-- THE PROBLEM --
Once the line containing "Computed values" is found in the entries below, reproduce it and every line after it, stopping at and including the line containing "First-principles data"; reproduce nothing else, and keep each line exact.

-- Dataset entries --
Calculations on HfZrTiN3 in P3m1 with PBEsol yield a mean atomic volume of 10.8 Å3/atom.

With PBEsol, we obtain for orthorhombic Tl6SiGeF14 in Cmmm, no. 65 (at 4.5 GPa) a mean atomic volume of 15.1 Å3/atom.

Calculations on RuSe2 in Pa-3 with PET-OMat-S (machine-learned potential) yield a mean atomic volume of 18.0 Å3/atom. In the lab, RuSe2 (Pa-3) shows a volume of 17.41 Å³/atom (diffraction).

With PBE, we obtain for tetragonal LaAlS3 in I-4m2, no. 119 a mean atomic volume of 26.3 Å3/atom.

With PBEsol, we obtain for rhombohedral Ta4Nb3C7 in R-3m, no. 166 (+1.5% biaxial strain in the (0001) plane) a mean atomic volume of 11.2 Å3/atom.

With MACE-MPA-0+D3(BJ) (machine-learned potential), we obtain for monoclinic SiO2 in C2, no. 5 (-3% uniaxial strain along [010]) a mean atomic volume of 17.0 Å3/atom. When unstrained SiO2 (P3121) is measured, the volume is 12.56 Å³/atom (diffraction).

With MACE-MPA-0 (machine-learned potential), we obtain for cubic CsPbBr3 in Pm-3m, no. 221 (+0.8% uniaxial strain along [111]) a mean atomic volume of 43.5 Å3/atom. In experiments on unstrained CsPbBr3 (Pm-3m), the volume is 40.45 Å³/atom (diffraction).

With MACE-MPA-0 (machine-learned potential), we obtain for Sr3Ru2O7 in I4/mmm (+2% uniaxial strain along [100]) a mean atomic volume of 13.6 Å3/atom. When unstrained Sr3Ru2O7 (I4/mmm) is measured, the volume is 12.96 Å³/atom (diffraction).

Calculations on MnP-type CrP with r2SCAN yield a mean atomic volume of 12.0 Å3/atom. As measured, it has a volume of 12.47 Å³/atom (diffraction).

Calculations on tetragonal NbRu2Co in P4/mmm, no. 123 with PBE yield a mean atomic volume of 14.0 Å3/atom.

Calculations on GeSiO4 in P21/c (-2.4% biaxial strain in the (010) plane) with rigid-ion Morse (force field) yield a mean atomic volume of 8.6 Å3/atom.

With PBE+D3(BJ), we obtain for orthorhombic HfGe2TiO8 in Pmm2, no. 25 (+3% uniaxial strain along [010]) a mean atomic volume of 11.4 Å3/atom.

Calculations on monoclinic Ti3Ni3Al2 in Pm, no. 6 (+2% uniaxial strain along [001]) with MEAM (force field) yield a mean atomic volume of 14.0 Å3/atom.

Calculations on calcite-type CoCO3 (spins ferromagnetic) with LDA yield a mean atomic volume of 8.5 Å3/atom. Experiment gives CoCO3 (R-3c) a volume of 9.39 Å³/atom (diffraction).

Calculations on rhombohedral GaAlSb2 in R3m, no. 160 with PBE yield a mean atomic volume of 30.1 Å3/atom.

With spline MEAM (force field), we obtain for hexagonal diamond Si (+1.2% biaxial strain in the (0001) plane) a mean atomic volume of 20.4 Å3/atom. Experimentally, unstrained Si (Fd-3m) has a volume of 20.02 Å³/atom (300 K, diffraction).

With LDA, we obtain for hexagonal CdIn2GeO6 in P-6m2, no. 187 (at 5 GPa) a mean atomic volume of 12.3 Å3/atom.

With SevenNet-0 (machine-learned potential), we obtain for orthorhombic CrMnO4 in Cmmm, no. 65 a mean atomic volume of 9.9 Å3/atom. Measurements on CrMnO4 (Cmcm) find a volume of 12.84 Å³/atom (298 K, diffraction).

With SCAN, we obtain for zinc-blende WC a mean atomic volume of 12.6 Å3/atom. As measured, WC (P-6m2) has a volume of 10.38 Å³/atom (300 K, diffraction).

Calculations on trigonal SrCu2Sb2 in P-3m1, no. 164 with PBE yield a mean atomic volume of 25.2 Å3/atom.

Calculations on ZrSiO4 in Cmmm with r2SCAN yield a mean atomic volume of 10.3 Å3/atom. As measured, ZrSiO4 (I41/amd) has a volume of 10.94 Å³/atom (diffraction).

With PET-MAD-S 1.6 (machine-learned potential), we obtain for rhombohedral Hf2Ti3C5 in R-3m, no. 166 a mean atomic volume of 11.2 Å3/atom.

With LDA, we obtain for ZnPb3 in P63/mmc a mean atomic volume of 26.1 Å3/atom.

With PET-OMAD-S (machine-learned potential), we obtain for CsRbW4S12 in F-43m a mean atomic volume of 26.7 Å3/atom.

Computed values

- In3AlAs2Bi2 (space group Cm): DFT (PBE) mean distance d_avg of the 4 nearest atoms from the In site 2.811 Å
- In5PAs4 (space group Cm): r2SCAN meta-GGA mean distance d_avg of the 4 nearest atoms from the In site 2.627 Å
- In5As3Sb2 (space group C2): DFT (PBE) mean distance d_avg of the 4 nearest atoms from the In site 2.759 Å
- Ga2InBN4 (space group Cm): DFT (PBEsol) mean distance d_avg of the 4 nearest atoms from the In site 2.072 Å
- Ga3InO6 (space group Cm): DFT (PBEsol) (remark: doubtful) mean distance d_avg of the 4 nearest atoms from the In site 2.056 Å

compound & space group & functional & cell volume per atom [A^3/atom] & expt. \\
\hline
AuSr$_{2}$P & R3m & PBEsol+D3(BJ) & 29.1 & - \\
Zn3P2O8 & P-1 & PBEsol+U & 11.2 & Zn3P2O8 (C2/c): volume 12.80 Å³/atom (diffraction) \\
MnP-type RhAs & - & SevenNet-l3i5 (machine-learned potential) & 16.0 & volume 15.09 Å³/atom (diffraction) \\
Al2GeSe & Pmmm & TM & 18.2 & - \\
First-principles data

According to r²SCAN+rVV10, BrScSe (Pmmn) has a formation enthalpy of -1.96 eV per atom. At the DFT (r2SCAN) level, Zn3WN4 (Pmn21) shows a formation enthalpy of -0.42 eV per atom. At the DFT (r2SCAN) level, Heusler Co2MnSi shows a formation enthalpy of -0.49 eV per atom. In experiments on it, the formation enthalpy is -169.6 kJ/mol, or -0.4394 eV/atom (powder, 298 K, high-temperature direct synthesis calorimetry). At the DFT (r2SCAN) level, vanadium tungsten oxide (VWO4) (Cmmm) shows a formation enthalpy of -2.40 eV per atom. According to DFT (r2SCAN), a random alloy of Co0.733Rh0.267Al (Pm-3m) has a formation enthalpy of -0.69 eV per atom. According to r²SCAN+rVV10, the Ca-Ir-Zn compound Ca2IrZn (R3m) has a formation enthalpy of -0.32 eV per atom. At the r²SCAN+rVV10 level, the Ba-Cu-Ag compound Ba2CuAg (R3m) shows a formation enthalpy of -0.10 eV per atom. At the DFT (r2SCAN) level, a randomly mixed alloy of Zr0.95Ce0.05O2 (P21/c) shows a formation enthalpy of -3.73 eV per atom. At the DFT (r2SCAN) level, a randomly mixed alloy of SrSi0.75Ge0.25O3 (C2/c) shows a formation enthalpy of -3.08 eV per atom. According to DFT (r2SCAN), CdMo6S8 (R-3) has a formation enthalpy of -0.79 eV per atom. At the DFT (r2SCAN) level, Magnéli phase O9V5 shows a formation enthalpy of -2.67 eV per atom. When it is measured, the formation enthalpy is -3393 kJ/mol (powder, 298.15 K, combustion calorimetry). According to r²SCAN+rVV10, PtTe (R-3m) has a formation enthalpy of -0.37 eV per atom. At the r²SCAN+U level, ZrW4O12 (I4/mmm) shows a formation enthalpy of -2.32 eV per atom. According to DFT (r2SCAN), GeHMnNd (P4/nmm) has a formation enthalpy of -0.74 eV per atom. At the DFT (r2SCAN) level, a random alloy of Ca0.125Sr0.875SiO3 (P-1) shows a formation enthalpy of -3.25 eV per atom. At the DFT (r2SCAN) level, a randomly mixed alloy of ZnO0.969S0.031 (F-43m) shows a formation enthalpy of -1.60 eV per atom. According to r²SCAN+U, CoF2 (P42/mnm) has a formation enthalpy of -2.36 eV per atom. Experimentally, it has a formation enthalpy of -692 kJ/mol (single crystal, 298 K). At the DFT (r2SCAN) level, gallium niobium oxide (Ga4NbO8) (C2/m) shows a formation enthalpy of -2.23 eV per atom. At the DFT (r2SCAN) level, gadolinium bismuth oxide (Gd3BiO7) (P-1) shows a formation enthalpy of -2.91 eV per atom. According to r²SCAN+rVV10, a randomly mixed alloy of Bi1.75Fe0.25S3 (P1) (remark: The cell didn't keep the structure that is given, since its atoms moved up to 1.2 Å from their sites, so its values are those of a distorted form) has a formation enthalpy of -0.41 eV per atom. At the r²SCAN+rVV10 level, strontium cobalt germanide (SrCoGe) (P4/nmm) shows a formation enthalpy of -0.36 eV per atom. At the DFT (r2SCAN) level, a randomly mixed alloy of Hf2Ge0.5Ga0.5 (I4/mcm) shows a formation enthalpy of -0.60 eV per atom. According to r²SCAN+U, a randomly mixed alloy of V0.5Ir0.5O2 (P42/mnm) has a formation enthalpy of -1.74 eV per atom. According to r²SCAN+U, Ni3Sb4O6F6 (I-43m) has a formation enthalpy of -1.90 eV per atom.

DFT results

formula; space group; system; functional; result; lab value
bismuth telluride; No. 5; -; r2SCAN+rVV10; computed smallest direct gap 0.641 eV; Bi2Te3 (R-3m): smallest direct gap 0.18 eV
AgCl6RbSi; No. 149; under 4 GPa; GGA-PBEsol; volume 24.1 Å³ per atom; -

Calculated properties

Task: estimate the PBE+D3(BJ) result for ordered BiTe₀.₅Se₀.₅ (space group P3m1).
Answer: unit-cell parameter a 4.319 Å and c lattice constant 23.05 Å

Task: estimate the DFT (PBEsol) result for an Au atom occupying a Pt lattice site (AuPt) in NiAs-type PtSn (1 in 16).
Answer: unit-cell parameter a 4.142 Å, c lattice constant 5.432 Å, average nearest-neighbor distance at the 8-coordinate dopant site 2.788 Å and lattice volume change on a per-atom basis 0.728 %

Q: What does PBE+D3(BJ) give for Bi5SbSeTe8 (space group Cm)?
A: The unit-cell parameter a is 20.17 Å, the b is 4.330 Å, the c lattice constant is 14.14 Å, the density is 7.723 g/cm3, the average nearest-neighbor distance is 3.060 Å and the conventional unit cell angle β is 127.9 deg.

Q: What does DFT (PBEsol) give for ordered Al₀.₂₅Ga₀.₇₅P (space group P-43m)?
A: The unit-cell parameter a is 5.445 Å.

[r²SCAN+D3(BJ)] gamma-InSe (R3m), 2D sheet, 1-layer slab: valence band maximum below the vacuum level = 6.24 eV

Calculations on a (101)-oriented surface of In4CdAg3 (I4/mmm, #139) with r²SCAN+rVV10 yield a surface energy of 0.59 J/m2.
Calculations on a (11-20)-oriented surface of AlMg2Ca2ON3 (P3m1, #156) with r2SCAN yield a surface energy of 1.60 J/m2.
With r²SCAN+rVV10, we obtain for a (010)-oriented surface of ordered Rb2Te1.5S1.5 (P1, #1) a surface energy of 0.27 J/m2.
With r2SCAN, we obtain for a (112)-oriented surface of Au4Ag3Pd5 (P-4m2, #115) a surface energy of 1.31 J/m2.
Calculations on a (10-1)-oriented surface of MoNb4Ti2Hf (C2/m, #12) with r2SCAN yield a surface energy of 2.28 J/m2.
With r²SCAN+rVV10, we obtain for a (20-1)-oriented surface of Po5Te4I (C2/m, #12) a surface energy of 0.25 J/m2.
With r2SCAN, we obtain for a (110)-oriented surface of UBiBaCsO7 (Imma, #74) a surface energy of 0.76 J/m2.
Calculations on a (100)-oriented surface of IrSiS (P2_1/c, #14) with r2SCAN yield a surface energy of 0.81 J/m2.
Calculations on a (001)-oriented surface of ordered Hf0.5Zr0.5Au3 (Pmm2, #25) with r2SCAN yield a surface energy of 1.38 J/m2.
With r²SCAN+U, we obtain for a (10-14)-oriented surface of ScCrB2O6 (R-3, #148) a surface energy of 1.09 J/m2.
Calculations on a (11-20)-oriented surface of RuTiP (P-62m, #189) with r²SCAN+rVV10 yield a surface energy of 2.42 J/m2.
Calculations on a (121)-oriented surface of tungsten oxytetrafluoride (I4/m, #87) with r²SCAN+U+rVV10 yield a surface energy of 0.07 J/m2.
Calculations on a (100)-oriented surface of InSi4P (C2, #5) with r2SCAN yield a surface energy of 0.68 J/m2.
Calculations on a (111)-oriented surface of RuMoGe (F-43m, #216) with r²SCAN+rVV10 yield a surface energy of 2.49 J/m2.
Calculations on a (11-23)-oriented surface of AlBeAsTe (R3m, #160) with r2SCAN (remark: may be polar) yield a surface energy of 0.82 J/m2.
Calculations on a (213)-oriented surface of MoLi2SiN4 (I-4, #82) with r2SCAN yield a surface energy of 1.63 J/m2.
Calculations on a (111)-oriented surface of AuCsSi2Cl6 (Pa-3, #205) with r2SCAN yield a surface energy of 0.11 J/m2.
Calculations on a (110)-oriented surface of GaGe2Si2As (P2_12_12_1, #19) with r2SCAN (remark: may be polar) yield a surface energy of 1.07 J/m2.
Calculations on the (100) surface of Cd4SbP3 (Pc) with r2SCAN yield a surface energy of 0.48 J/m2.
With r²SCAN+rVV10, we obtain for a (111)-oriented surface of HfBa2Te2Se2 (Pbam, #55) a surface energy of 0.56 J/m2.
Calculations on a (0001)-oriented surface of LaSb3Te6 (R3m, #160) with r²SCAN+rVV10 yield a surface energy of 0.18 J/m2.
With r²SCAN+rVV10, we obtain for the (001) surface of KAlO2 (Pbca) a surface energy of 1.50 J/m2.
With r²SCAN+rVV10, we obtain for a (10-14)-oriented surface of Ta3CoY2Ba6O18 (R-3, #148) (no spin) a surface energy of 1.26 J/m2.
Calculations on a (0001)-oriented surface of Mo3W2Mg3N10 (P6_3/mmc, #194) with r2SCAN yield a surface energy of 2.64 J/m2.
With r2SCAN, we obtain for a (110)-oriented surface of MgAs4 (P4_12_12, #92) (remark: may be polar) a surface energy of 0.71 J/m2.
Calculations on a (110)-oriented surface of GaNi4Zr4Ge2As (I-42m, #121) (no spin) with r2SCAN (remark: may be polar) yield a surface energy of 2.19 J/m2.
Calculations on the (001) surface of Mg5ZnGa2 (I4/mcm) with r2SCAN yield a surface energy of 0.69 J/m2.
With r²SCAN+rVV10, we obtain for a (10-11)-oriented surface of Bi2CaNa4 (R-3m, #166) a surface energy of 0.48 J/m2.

-- RESULT BELOW --
Computed values

- In3AlAs2Bi2 (space group Cm): DFT (PBE) mean distance d_avg of the 4 nearest atoms from the In site 2.811 Å
- In5PAs4 (space group Cm): r2SCAN meta-GGA mean distance d_avg of the 4 nearest atoms from the In site 2.627 Å
- In5As3Sb2 (space group C2): DFT (PBE) mean distance d_avg of the 4 nearest atoms from the In site 2.759 Å
- Ga2InBN4 (space group Cm): DFT (PBEsol) mean distance d_avg of the 4 nearest atoms from the In site 2.072 Å
- Ga3InO6 (space group Cm): DFT (PBEsol) (remark: doubtful) mean distance d_avg of the 4 nearest atoms from the In site 2.056 Å

compound & space group & functional & cell volume per atom [A^3/atom] & expt. \\
\hline
AuSr$_{2}$P & R3m & PBEsol+D3(BJ) & 29.1 & - \\
Zn3P2O8 & P-1 & PBEsol+U & 11.2 & Zn3P2O8 (C2/c): volume 12.80 Å³/atom (diffraction) \\
MnP-type RhAs & - & SevenNet-l3i5 (machine-learned potential) & 16.0 & volume 15.09 Å³/atom (diffraction) \\
Al2GeSe & Pmmm & TM & 18.2 & - \\
First-principles data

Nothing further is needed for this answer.